[Problem to solve]
Using the passage on decoding HTML entities in Swift, answer the following:
(a) Which function is said to do the job on OS X?
(b) How many HTML entities in total does the author mention when noting that not all were listed explicitly?
(c) What type does the function decodeNumeric return?

[Passage provided]

On OS X there is CFXMLCreateStringByUnescapingEntities() which does the job:

let encoded = "<strong> 4 &lt; 5 &amp; 3 &gt; 2 .</strong> Price: 12 &#x20ac;.  &#64; "
let decoded = CFXMLCreateStringByUnescapingEntities(nil, encoded, nil) as String
println(decoded)
// <strong> 4 < 5 & 3 > 2 .</strong> Price: 12 €.  @ 

but this is not available on iOS.

Here is a pure Swift implementation. It decodes character entities references like &lt; using a dictionary, and all numeric character entities like &#64 or &#x20ac. (Note that I did not list all 252 HTML entities explicitly.)

Swift 4:

// Mapping from XML/HTML character entity reference to character
// From http://en.wikipedia.org/wiki/List_of_XML_and_HTML_character_entity_references
private let characterEntities : [ Substring : Character ] = [
    // XML predefined entities:
    "&quot;"    : "\"",
    "&amp;"     : "&",
    "&apos;"    : "'",
    "&lt;"      : "<",
    "&gt;"      : ">",

    // HTML character entity references:
    "&nbsp;"    : "\u{00a0}",
    // ...
    "&diams;"   : "♦",
]

extension String {

    /// Returns a new string made by replacing in the `String`
    /// all HTML character entity references with the corresponding
    /// character.
    var stringByDecodingHTMLEntities : String {

        // ===== Utility functions =====

        // Convert the number in the string to the corresponding
        // Unicode character, e.g.
        //    decodeNumeric("64", 10)   --> "@"
        //    decodeNumeric("20ac", 16) --> "€"
        func decodeNumeric(_ string : Substring, base : Int) -> Character? {
            guard let code = UInt32(string, radix: base),
                let uniScalar = UnicodeScalar(code) else { return nil }
            return Character(uniScalar)

[Records]
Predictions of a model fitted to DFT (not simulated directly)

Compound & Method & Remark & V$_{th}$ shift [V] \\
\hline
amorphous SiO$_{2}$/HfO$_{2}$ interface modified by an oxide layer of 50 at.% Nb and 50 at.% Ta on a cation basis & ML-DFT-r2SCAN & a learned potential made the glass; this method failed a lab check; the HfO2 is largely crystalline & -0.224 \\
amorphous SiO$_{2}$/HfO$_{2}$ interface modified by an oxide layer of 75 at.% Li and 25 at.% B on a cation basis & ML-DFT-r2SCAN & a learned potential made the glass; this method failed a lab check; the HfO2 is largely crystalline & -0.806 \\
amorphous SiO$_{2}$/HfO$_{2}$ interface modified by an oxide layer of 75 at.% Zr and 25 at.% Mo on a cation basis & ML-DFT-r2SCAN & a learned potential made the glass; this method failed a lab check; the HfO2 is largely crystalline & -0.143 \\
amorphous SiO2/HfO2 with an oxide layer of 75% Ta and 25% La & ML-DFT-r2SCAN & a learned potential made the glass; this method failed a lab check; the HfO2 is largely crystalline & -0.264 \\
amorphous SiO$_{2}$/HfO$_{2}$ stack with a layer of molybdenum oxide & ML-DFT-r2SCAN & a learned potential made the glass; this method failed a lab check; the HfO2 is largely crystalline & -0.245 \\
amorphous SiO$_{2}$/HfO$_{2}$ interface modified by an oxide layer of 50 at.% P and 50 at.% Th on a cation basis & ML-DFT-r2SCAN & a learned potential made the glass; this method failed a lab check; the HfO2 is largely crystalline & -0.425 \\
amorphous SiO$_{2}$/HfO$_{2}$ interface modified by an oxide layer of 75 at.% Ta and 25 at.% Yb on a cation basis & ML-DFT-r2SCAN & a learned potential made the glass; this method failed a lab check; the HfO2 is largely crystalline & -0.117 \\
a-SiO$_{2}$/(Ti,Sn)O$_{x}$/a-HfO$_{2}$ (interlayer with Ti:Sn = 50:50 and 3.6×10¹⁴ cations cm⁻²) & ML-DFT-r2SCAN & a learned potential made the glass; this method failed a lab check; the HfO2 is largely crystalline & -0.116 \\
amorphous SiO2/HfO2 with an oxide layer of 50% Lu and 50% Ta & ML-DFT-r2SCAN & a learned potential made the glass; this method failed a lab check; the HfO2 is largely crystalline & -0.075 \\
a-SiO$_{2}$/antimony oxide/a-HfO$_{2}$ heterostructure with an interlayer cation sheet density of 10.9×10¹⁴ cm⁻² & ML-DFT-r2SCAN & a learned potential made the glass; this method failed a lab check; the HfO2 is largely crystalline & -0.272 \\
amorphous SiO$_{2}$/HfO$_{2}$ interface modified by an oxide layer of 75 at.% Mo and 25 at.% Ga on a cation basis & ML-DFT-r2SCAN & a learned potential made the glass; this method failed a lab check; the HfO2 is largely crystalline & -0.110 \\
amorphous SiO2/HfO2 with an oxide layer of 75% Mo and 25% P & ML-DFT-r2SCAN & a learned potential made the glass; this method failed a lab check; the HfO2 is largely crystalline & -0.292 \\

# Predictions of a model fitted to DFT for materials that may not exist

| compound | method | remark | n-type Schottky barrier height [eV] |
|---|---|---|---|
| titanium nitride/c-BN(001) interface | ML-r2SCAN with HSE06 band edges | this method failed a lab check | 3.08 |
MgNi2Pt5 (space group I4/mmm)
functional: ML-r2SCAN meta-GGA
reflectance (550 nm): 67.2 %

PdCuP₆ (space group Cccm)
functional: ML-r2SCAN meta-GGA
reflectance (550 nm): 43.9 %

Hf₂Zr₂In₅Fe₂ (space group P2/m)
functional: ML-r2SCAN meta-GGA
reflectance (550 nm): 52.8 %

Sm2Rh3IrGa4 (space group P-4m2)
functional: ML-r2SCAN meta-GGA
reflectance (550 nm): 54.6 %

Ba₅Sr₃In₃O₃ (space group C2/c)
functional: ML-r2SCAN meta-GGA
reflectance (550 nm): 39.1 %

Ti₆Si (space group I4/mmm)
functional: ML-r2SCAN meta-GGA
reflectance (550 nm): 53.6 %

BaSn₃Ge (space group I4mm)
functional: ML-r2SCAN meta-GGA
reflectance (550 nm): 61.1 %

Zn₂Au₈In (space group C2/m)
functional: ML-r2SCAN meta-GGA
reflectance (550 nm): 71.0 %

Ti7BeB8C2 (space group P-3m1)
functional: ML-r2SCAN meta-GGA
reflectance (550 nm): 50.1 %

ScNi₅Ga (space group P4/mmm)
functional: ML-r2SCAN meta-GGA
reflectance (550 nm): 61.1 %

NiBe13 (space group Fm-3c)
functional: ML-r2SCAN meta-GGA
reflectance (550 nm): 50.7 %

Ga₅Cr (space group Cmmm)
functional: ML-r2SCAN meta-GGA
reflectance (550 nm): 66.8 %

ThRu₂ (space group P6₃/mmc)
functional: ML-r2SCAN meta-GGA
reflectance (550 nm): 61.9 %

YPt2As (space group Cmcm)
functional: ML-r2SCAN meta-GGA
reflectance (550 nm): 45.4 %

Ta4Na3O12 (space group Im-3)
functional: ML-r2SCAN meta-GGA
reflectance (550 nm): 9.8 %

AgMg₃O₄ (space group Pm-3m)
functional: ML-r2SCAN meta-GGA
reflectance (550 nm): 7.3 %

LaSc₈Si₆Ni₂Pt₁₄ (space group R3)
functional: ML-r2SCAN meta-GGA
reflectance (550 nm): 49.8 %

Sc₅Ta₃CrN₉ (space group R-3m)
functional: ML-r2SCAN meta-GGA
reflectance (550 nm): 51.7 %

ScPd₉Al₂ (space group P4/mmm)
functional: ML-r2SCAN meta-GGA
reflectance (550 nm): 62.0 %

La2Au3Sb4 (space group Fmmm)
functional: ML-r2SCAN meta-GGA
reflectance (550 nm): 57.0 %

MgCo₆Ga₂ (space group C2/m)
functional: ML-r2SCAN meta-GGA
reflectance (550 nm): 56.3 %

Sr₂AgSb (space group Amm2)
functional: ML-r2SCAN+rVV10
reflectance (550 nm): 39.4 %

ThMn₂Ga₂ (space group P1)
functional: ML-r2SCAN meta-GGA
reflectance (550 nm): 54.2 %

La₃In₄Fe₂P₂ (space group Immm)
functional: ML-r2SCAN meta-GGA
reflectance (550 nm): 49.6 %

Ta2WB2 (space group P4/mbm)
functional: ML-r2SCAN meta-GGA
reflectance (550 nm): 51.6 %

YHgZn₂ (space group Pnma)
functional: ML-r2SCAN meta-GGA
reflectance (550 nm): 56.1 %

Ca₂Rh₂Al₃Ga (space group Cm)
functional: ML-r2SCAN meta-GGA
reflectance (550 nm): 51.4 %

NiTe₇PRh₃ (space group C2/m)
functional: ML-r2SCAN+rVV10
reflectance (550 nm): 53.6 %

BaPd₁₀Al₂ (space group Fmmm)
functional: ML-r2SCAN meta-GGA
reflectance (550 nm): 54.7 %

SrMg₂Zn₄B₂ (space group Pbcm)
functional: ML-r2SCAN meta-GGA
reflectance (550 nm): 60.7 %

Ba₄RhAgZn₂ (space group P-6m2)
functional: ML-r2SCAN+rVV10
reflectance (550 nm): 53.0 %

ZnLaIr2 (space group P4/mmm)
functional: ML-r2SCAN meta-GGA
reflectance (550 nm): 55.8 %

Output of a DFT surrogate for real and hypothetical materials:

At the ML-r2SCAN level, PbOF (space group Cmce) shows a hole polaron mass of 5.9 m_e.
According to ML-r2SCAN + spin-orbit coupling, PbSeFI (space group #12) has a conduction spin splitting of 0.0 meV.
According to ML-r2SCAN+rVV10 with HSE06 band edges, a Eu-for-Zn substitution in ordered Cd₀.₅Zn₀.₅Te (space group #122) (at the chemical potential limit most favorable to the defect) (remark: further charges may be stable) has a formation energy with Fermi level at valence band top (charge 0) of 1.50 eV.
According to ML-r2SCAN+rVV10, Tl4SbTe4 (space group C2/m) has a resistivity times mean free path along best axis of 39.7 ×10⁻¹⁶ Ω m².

[Expected output]
(a) CFXMLCreateStringByUnescapingEntities()
(b) 252
(c) Character?